On the surface it seems like this only really effects things which rely on treating these types of distributions. It is difficult for me to say how this effects the analysis of primitives when using keys derived from user input. In practice I don't think it makes much difference as we are already getting quite good at exploiting the distributions from which people seem to draw passwords. However, it may have some important implications for the theoretical side of cryptography.

CatMtKing · on Aug 14, 2013

That doesn't sound identically distributed to me... am I missing something?

thesteamboat · on Aug 14, 2013

It's not that the P(heads)=P(tails), but rather the coins are identical to each other. Each throw of the coin has the same probability and is independent of other throws of the coin.

CatMtKing · on Aug 14, 2013

What the paper shows is that often it is assumed that words drawn from an IID distribution of letters can be treated as if the distribution of words is uniform (given a sufficiently large word size). However, this distribution while very flat is not quite uniform. They show how this can be exploited using the "Guesswork" framework to come up with a tighter bound on the time it would take to guess a chosen word. This bound is much better than the traditional bound used.

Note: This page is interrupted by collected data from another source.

{"compound": "BaB₂GeO₆", "space_group": "R3̄", "system": "ε_[0001] = +0.75%, uniaxial", "method": "DD-RSH-CAM", "computed band gap [eV]": 8.48}
{"compound": "Mo₂PtS₃Se₃", "space_group": "P3m1", "method": "rVV10", "computed band gap [eV]": 0.00}
{"compound": "Cu2InGaTe4", "space_group": "I-42m", "method": "HSE06", "computed band gap [eV]": 0.82, "observed": "Cu2InGaTe4 (alloy, I-42d): band gap 1.27 eV (film, optical absorption)"}
{"compound": "NiCu2In", "space_group": "P4/mmm", "method": "TM", "computed band gap [eV]": 0.00}
{"compound": "Na2Ca2SbBi", "space_group": "P4mm", "method": "HISS+SOC", "computed band gap [eV]": 1.21}
{"compound": "CsHS (cesium hydrosulfide)", "space_group": "I4/m", "method": "r2SCAN-L", "computed band gap [eV]": 3.65}
{"compound": "Pt₂Ti₂S₃Se₅", "space_group": "Pm", "system": "ε_[001] = +0.75%, uniaxial", "method": "optB86b-vdW", "computed band gap [eV]": 0.00}
{"compound": "KHBrI", "space_group": "Pm", "method": "rSCAN", "computed band gap [eV]": 4.37}
{"compound": "AsCl₂Br", "space_group": "P1", "method": "GW (G₀W₀@r2SCAN)", "computed band gap [eV]": 4.12}
{"compound": "PbCaSr₂Te₄", "space_group": "P2/m", "method": "HSE06", "computed band gap [eV]": 2.77}
{"compound": "Al₃PSb₂", "space_group": "P3m1", "method": "PBEsol", "remark": "doubtful: the gap is so narrow that the bands may be crossed or inverted", "computed band gap [eV]": 0.03}
{"compound": "PbMgS2", "space_group": "C2/m", "method": "HSE06", "computed band gap [eV]": 1.33}
{"compound": "AlNbO₄ (aluminum niobate)", "space_group": "I4₁md", "system": "shear strain of +0.75% between the [001] and [100] directions", "method": "HSE12s", "computed band gap [eV]": 4.06}
{"compound": "Mo2Si", "space_group": "P-31m", "method": "PBEsol", "computed band gap [eV]": 0.00}
{"compound": "Pd₂WTi₃", "space_group": "Cmmm", "system": "at a pressure of 4.5 GPa", "method": "WC", "computed band gap [eV]": 0.00}
{"compound": "CaLi₂SiSe₄", "space_group": "I4̄", "method": "r2SCAN50", "computed band gap [eV]": 6.08}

By it being very flat but not uniform, what do you mean? I'm not clear on this point.

timtadh · on Aug 14, 2013

I mean that the distribution is very close to uniform. A uniform distribution is drawn a flat line when you graph it. (Inconstrast a normal distribution is a bell curve.) So when I say it is very flat I mean that it there is very little variation in the the pdf.

chacham15 · on Aug 14, 2013

I really dont understand the article nor your explanation. What does it matter if the plaintext isnt random? The csrng will hide any un-randomness.

> However, this is all predicated on the key being drawn from a uniform distribution

So, we're talking about the generation of the key? Are you trying to say that /dev/random isnt secure (i.e. the source when using algos like SSL)?

viraptor · on Aug 14, 2013

What does "a polynomial attacker" mean? I think I get the idea, but the term is not very well known by google.

chrismonsanto · on Aug 14, 2013

Generally in theoretical cryptography the adversary is a probabilistic Turing machine that can take K steps to break your encryption, where K is asymptotically bounded by a polynomial function of the length of the input it is trying to break.

You will see this called a 'PPT' in the literature, where PPT = Probabilistic Polynomial Time.

danielweber · on Aug 14, 2013

Very generally, if your string is N bits, a polynomial attack is one that can solve it in O(n^i) bits, where i is some fixed number. A non-polynomial time attacker would be something beyond that, like O(2^n).

Technically this treats O(n^2) and O(n^10000) as the same effort.

mtdewcmu · on Aug 14, 2013

I think you can loosely interpret polynomial as "practical." Worse than polynomial typically means exponential, which makes the problem too big to be practical to solve. A polynomial-sized problem is considered practical to solve.